Discrete Fourier Transforms in C++23

Dean Turpin

Wed Mar 1 13:24:27 UTC 2023

Project to explore writing an FFT from scratch and an opportunity to flex the latest C++. The aspiration is to keep up with realtime audio without depending on third-party libraries or firmware. See the pipeline for this repo.


The output of gprof is pretty unfriendly to parse for a person, but piping it through gprof2dot is much clearer. However, in this case it’s highlighting routines in the guts of the thread library.


The challenge is to keep the code readable/maintainable but run quickly: i.e., reserve the weird stuff for the hot spots. Conventional wisdom conditions you to always use const references, but here I’ve simply used const for simplicity and only introduced references when I could measure an improvement.

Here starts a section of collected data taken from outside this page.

Rough figures, taken from calculations and perturbed at random

Within approximate HSE06, the N–Cu complex (N_O–Cu_i) in quartz (SiO2) (space group P3_221, No. 154) is found to have a (+/0) charge transition level above the VBM of 2.75 eV. The N–vacancy complex (NO–VO) in hafnon (HfSiO4) was studied in approximate HSE06 (remark: the host may rearrange around N_O–v_O(+7); N_O–v_O(+7) may not be converged; the host may rearrange around N_O–v_O(+6); N_O–v_O(+6) may not be converged), where its (7+/6+) charge transition level above the VBM equals -0.01 eV.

Machine-learning estimates, not calculations

monoclinic ZrO2, nearest-neighbour pair of substitutional Sn on the Zr site and the Si-on-Zr substitution
functional: ML-predicted HSE06
remark: shallow levels aren't counted
transition level below conduction band (+1/0): 4.45 eV

polar orthorhombic HfO2, C substituting for O in the first coordination shell of the Mn-on-Hf substitution
functional: ML-estimated HSE06
binding energy associated with C_O(+6) + Mn_Hf(0) → C_O–Mn_Hf(+6): 0.77 eV

3C-SiC (F-43m), nearest-neighbor pair of a H_i interstitial and Ag at a C site
functional: ML-predicted HSE06
remark: shallow levels aren't counted
+1/0 charge-state transition energy above the VBM: 0.71 eV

These calculated values have been blurred a little, so none is exact

{"compound": "sinoite (disilicon dinitride oxide)", "system": "vacancy on the nitrogen sublattice (V_N)", "method": "approximate HSE", "remark": "v_N(0) can rearrange into a lower defect; v_N can rearrange into a lower defect", "transition level ε(1-/0) measured from the VBM [eV]": 3.52}
{"compound": "alpha-alumina", "space_group": "R3̄c, No. 167", "system": "defect pair of an yttrium atom occupying an aluminum lattice site and a zirconium atom occupying an aluminum lattice site (Y_Al–Zr_Al)", "method": "approximate HSE", "remark": "some electrons of Y_Al–Zr_Al(-2) may be the host's own; some electrons of Y_Al–Zr_Al(-3) may be the host's own", "transition level ε(3-/2-) measured from the VBM [eV]": 7.57}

Surrogate-model predictions

surrogate r2SCAN+rVV10 gives monoclinic PbTi3O7(001) with a tetragonal CuAl2(211) overlayer (remark: this method failed a lab check: work of separation) an ideal work of separation of 1.34 J/m^2. surrogate r2SCAN+rVV10 gives chalcopyrite CuAlTe2(103) with an α-Ti3SiC2(0001) overlayer (remark: this method failed a lab check: work of separation) an ideal work of separation of 2.83 J/m^2. surrogate r2SCAN+rVV10 gives CaWO4(001) with a CuZn(110) overlayer (remark: this method failed a lab check: a work of adhesion's change between two substrates) an ideal work of separation of 0.44 J/m^2. surrogate r2SCAN+rVV10 predicts that cubic ZnSe2(110) with a fcc Cu(100) overlayer (remark: this method failed a lab check: work of separation) has an ideal work of separation of 1.91 J/m^2. surrogate r2SCAN+rVV10 gives F-43m BAs(110) on Fm-3m KF(100) an ideal work of separation of 0.28 J/m^2. surrogate r2SCAN+rVV10 predicts that tetragonal HgCdTe2(001) [zincblende (100)] with a hexagonal CrSi2(10-10) overlayer has an ideal work of separation of 1.38 J/m^2. surrogate r2SCAN+rVV10 gives cubic Laves phase NdPt2(100) with a fcc Pt(100) overlayer an ideal work of separation of 4.28 J/m^2. surrogate r2SCAN+rVV10 gives P-3m1 HfTe2(0001) on Cmc21 Cs2S3(110) (remark: this method failed a lab check: work of separation) an ideal work of separation of 0.26 J/m^2.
Surrogate-model predictions

Cu(111)/ThN(110) / surrogate r2SCAN+rVV10 / work of separation 2.3 J/m²
Al(111) in contact with Li₂SiO₃(100) (lithium metasilicate type) / surrogate r2SCAN+rVV10 (remark: this method failed a lab check: a work of adhesion's change between two substrates) / work of separation 0.5 J/m²
NdPdBi(100)/MgSb₂O₆(100) / surrogate r2SCAN+rVV10 / work of separation 2.2 J/m²
Na(110) on Ta2C(01−11) (anti-CdI2 structure) / surrogate r2SCAN+rVV10 (remark: this method has passed no lab check, and failed one on pairs that react) / work of separation 1.3 J/m²
CoGa(110)/MoO₃(100) / surrogate r2SCAN+rVV10 (remark: this method failed a lab check: work of separation) / work of separation 1 J/m²
cubic SrZrO₃(100)/KYS₂(10-14) / surrogate r2SCAN+rVV10 / work of separation 1.5 J/m²
Rh(110)/β-W(100) / surrogate r2SCAN+rVV10 / work of separation 5.9 J/m²
Pm-3m TiRe(111) on Pm-3n Nb3Au(100) / surrogate r2SCAN+rVV10 / work of separation 5.7 J/m²
Sc₂O₂S(0001)/SrGd₂O₄(100) / surrogate r2SCAN+rVV10 / work of separation 0.8 J/m²
Rh₂P(100)/Ca₂ZnN₂(001) / surrogate r2SCAN+rVV10 (remark: this method failed a lab check: work of separation) / work of separation 2 J/m²
Ni₂B(110)/LuPd(111) / surrogate r2SCAN+rVV10 / work of separation 3.8 J/m²
R-3m Ge4As2Te7(0001) on R-3m BaTiF6(10-10) / surrogate r2SCAN+rVV10 / work of separation 0.2 J/m²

We used a machine-learned model to estimate what the named method would give for every value below; these are not calculations or measurements. Some random noise has been added.

Evaluating the binding energy of the added interstitial for the complex formed when an extra Al atom between lattice sites joins a complex of one vacancy and one Ga on adjoining lattice sites in diamond cubic Si (Fd-3m) (remark: all defects neutral) with estimated HSE06 gives 5.34 eV.
For a layer of Tl(0001) on a substrate of PtCoO₂(112̄0) (delafossite type) with O at 1.38 monolayer coverage sandwiched between them (remark: this method has passed no lab check, and failed one on pairs that react), we find the estimated r2SCAN+rVV10 work of adhesion (energy per area to part the interface into relaxed surfaces, leaving the impurity where the energy is lower) to be 1.3 J/m².
With estimated HSE06, the binding energy (positive = bound) for neutral defects for a pair made of a Mn interstitial defect and a Zn interstitial defect in cubic yttrium oxide (Ia-3, no. 206) is 1.1 eV.
When a single Mo interstitial trapped by the vacancy-dopant cluster Sn4V in diamond-cubic germanium (Fd-3m, #227) is treated with estimated HSE06, the trapping energy (energy released when the neutral cluster binds one more neutral interstitial) is 1.9 eV.
We consider an interstitial Au atom adjacent to Te on a lattice site in diamond cubic Si (Fd-3m), for which the estimated HSE06 E_bind (neutral defects, positive = bound) is 0.4 eV.
We consider the TiN(001)/SiO₂(001) (α-cristobalite structure) interface with a sheet density of 6.3e14 C atoms per cm² (remark: this method failed a lab check: a work of adhesion's change between two substrates), for which the estimated r2SCAN+rVV10 film-substrate work of separation (including relaxation, with the impurity remaining on the surface where it is more stable) is about 0.7 J/m².
The estimated r²SCAN result for the segregation energy per atom (most stable interface position minus a position inside the semiconductor) of an extra Cr atom between lattice sites where LaPd₃ meets Si(001) (remark: an idealized interface) is -1.4 eV.
Property: trap binding energy (last interstitial only, all species neutral, positive if trapped); system: an extra Pt atom between lattice sites added to a dopant-vacancy complex of composition GaV in Si; estimated HSE06 value: 4.5 eV.
Turning to interstitial Fe bound to a vacancy whose nearest neighbours include one In in Ge, the estimated HSE06 trap binding energy (last interstitial only, all species neutral, positive if trapped) amounts to 2.4 eV.
With exchange and correlation described by estimated HSE06, the pairing energy (neutral pair from neutral constituents, > 0 is attractive) for substitutional Ba paired with substitutional Cr in Ge is about 1.6 eV.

See the Cooley-Tukey FFT algorithm.

Notable improvements

The results summary below documents the performance of the single core pipe where this job runs.

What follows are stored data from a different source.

Estimated by a model fitted to DFT

- fcc Cu(100)/monoclinic Nb2Se3(10-1) interface: estimated r2SCAN+rVV10 work of interfacial separation 1.4 J/m^2
- P-3m1 Pr2O2Se(01-11) on Pnma Sb2S3(101): estimated r2SCAN+rVV10 work of interfacial separation 0.61 J/m^2
- face-centered cubic Pt(111)/trigonal Ti3O(10-11) interface: estimated r2SCAN+rVV10 work of interfacial separation 5.94 J/m^2
- cubic Sc3InN(100)/tetragonal Nb4N5(001) interface: estimated r2SCAN+rVV10 work of interfacial separation 4.09 J/m^2
- I4/mmm TaNi2(001) on C2/m Ni3Sn4(001): estimated r2SCAN+rVV10 work of interfacial separation 3.15 J/m^2
- BaO(110) (rock salt type) with a CuPd(110) overlayer: estimated r2SCAN+rVV10 (remark: this method failed a lab check: a work of adhesion's change between two substrates) work of separation (WoS) 1.36 J/m^2
- I4/mcm Ta5Si3(110) on I41/amd Sn(110): estimated r2SCAN+rVV10 work of interfacial separation 2.95 J/m^2
- cubic Si(110)/tetragonal InGaP2(001) [zincblende (100)] interface: estimated r2SCAN+rVV10 work of interfacial separation 1.82 J/m^2
- WSi2(101) (molybdenum disilicide type) with a Fe(110) overlayer: estimated r2SCAN+rVV10 (remark: this method has passed no lab check, and failed one on pairs that react) work of separation (WoS) 4.29 J/m^2
- Pm-3m SrTl(110) on R3m ZrCl2(0001): estimated r2SCAN+rVV10 (remark: this method failed a lab check: work of separation) work of interfacial separation 0.27 J/m^2
- tetragonal YB4(100)/orthorhombic PtGe(011) interface: estimated r2SCAN+rVV10 work of interfacial separation 2.34 J/m^2
- cubic ZnGa2O4(100)/hexagonal YCuO2(11-22) interface: estimated r2SCAN+rVV10 work of interfacial separation 2.16 J/m^2
- B2 NdZn(111)/rhombohedral ZnTiO3(0001) interface: estimated r2SCAN+rVV10 (remark: this method failed a lab check: work of separation) work of interfacial separation 2.74 J/m^2
- Pm-3m LaPb3(110) on P41212 SiO2(100): estimated r2SCAN+rVV10 (remark: this method failed a lab check: work of separation) work of interfacial separation 2.46 J/m^2
- tetragonal Ir3Si(001)/A15 W(110) interface: estimated r2SCAN+rVV10 work of interfacial separation 6.02 J/m^2
- tetragonal TaO2(101)/rhombohedral B6P(0001) interface: estimated r2SCAN+rVV10 (remark: this method failed a lab check: work of separation) work of interfacial separation 3.48 J/m^2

Rough figures, taken from calculations and perturbed at random.

Approximate HSE06+SOC valence band offset E_v(first layer) − E_v(second layer) for the In0.1875Al0.8125As0.625Sb0.375/In0.5Al0.5As0.75Sb0.25 heterojunction grown on InP(110): about -0.2 eV.
Applied to a vertical BiOCl/CdI2 heterostructure of monolayers (remark: this method failed a lab check: barrier for holes), approximate r²SCAN+rVV10 with HSE06 band edges gives the valence band offset E_v(bottom layer) − E_v(top layer) as 1.72 eV.
For the migration barrier along [0 0 1] of interstitial Sb diffusion in zircon-type ZrSiO4 (I41/amd, -1 charge state), approximate r2SCAN yields 0.44 eV.
Method: approximate r²SCAN (VASP, relaxed, cutoff ev: 500, datasets: semicore); property: Φ_Bn shift; structure: the Ga_Si defect at film site 1 of Si/a-Ti0.50Si0.50 interface sample 3 (coordination environment: 4 Ti, 3 Si); value: about 0.02 eV.
In approximate HSE06, the migration energy in the (0 0 1) plane associated with interstitial Ca diffusion in 4H-SiC (P63mc, +2 charge state) is about 2.82 eV.

Machine-learning estimates, not calculations

Compound	Theory	Interface separation energy [J m⁻²]
C2/c Nb2O5(001) on R-3m RbSmO2(0001)	ML-r²SCAN+rVV10	0.5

Surrogate-model predictions

With ML-estimated r²SCAN+rVV10, we obtain for P-1 Nb2Se9(010) on I-42d CdSiAs2(101) an interfacial work of separation of 0.45 J/m2. With ML-estimated r²SCAN+rVV10, we obtain for hexagonal TiB₂(101̄1) grown on tetragonal CdSnAs₂(110) (remark: this method failed a lab check: work of separation) an interfacial work of separation of 1.73 J/m2. Calculations on orthorhombic La₂TiO₅(100) grown on cubic ZnSe(110) with ML-estimated r²SCAN+rVV10 yield an interfacial work of separation of 1.37 J/m2. With ML-estimated r²SCAN+rVV10, we obtain for rhombohedral MoS₂(0001) grown on cubic CsCl(110) an interfacial work of separation of 0.25 J/m2. With ML-estimated r²SCAN+rVV10, we obtain for C15 ZrW₂(110) grown on hexagonal LiPd(101̄0) an interfacial work of separation of 3.85 J/m2. Calculations on SiO₂(100) [I4̄2d] grown on cubic MgTe₂(110) with ML-estimated r²SCAN+rVV10 yield an interfacial work of separation of 2.11 J/m2. Calculations on MoSi2-type TaNi₂(001) grown on hexagonal GaN(101̄0) with ML-estimated r²SCAN+rVV10 (remark: this method failed a lab check: work of separation) yield an interfacial work of separation of 2.79 J/m2. With ML-estimated r²SCAN+rVV10, we obtain for orthorhombic LaRh(010) grown on monoclinic HfTe₃(001) an interfacial work of separation of 1.5 J/m2. With ML-estimated r²SCAN+rVV10, we obtain for fcc Al(100) grown on AlB2-type ThNi₂(0001) an interfacial work of separation of 4.25 J/m2. With ML-estimated r²SCAN+rVV10, we obtain for P63/mmc MoSe2(0001) on Cmcm CsCuO(110) an interfacial work of separation of 0.29 J/m2. With ML-estimated r²SCAN+rVV10, we obtain for Pm-3m MgPd(100) on P312 SrGeTeO6(11-20) (remark: this method failed a lab check: work of separation) an interfacial work of separation of 2.61 J/m2. With ML-estimated r²SCAN+rVV10, we obtain for Be(0001) on B-ended TiB2(0001) (aluminium diboride structure) (remark: this method has passed no lab check, and failed one on pairs that react) an interfacial work of separation of 3.98 J/m2.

Surrogate-model predictions

GaSb [F-43m], W migration by the vacancy mechanism, zinc-blende, on Ga's site, paired with a vacancy of Ga, charge 0 by surrogate r²SCAN -> migration barrier 1.93 eV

Full gas runs are built thus:

g++ test.cxx -std=c++23 -Ofast -DNDEBUG

Running on a reasonably-powered VM

It’s quite interesting how the profile changes as you increase core count: single threaded processes suddenly become the bottleneck. For instance, generating a twiddle matrix took 3s on my laptop for 24K bins, but 44s on a higher-powered VM with the DFT increased to 64K bins, simply because that part of the processing is single-threaded.

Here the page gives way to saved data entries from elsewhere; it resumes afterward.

Calculated results with some random noise added

{"compound": "o-hafnia", "space_group": "Pca2₁", "system": "oxygen vacancy defect next to substitutional nitrogen on the oxygen site (VO–NO)", "method": "approximate HSE06 hybrid DFT", "remark": "a level of N_O–v_O may be missing", "binding energy of the complex (N_O⁻ + Vac_O²⁺ -> (N_O–Vac_O)⁺, energy released on pairing) [eV]": 0.94}
{"compound": "alpha-aluminum oxide", "system": "substitutional nitrogen on the oxygen site next to substitutional carbon on the oxygen site (NO–CO)", "method": "approximate HSE06 hybrid DFT", "binding energy of the complex (Fermi level at the conduction band minimum, energy released on pairing) [eV]": -0.2}
{"compound": "SiC (silicon carbide)", "space_group": "P6₃mc", "system": "vacancy-mediated nitrogen diffusion on the silicon sublattice, 4H, charge state +1", "method": "approximate r2SCAN meta-GGA", "remark": "In r2SCAN a form with the empty site further from the guest, or the host further rearranged, lies up to 0.9 eV below the lowest compact form; In r2SCAN the search met a form with two or more host atoms on other elements' sites, 7.3 eV under the path's top; The program warned of excitonic_instability at the lowest form or on the highest hop, so an electronic state may not be the lowest; At the highest saddle the closed shell isn't the lowest electronic state", "ΔEm for migration in the (0 0 1) plane [eV]": 6.39}
{"compound": "AlN (aluminum nitride)", "system": "substitutional lithium on the aluminum site next to substitutional boron on the aluminum site (LiAl–BAl)", "method": "approximate HSE06 hybrid DFT", "trap level Et − Ev (-/0) [eV]": 1.4}
{"compound": "α-quartz SiO2", "space_group": "P3221", "system": "Ge on Si's site next to interstitial Cu", "method": "approximate HSE06 hybrid DFT", "trap depth Ec − Et (+/2+) [eV]": 6.23}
These calculated values have been blurred a little, so none is exact.

For a V_La-V_O pair in rhombohedral perovskite lanthanum aluminate, we find the approximate hybrid DFT (HSE06) binding energy of the complex for V_La (q = -3) + V_O (q = +1) → (V_La-V_O) (q = -2) (> 0 is attractive) to be 0.44 eV.
The approximate hybrid DFT (HSE06) functional places the binding energy of the complex for EF at the VBM (> 0 is attractive) for a Ca_Al-V_N pair in wurtzite aluminum nitride (P63mc, no. 186) at 1.70 eV.
In this work, the binding energy of the complex for Zr_Al (q = +1) + V_Al (q = 0) → (Zr_Al-V_Al) (q = +1) (> 0 is attractive) for a Zr_Al-V_Al pair in wurtzite aluminum nitride (P63mc, no. 186) (remark: v_Al can rearrange into a lower defect) at the approximate hybrid DFT (HSE06) level is about 0.47 eV.
At the approximate hybrid DFT (HSE06) level, the binding energy of the complex for Al_Zr (q = 0) + La_Zr (q = 0) → (Al_Zr-La_Zr) (q = 0) (> 0 is attractive) for an Al_Zr-La_Zr pair in m-zirconia (remark: the host may rearrange around Al_Zr–La_Zr(0)) is 2.3 eV.
Based on approximate PBE0, the binding energy of the complex for F_O (q = -1) + V_O (q = 0) → (F_O-V_O) (q = -1) (> 0 is attractive) for a F_O-V_O pair in sinoite (disilicon dinitride oxide) is estimated at about -0.24 eV.

Estimates for ideal, clean interfaces

Compound & Theory & W$_{sep}$ [J m-2] \\
\hline
WB (001) with a Re (0001) overlayer & ML-predicted r2SCAN+rVV10 & 5.4 \\
Fm-3m K2Te(111) on R-3c CaCO3(10-11) & ML-predicted r2SCAN+rVV10 & 0.5 \\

Estimated by a model fitted to DFT

## corundum (Al2O3), Te_O-O_i pair
ML-estimated HSE06 results
remark: shallow levels aren't counted
transition level above valence band (+2/+1): 2.08 eV

## monoclinic HfO2, Be at a site normally held by Hf immediately neighbouring a single Sn atom replacing Hf
estimated HSE06 results
remark: shallow levels aren't counted
+1/0 ionization level above the VBM: 0.73 eV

Machine-learning estimates, not calculations

At the estimated r2SCAN+rVV10 level, NiMnSb (110) on Ni3N (11-21) shows a W_sep of 3.07 J/m^2.
According to estimated r2SCAN+rVV10, GaSb (110) on hexagonal CdSe (11-20) has a W_sep of 0.38 J/m^2.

Estimated by a model fitted to DFT

Ni$_{3}$Si(100) (Pm$\bar{3}$m) covered by YbHg(110) (Pm$\bar{3}$m) | ML-predicted r²SCAN+rVV10 | work of separation: 3.27 J/m²
Pt$_{3}$Si(11$\bar{1}$) (C2/m) covered by SrNb$_{4}$O$_{6}$(001) (P4/mmm) | ML-predicted r²SCAN+rVV10 | work of separation: 1.99 J/m²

Below the DFT has far greater bins than is required for DVD quality audio, and it is processing at 1.5 x realtime. It was generated on a 16-core Google Cloud VM with 62GB of RAM.

Running on a low-power VM

The results below are written by the GitLab runner that builds this web page. The VM can just about keep up with 24576 bins at realtime. The twiddle matrix is only 1GB.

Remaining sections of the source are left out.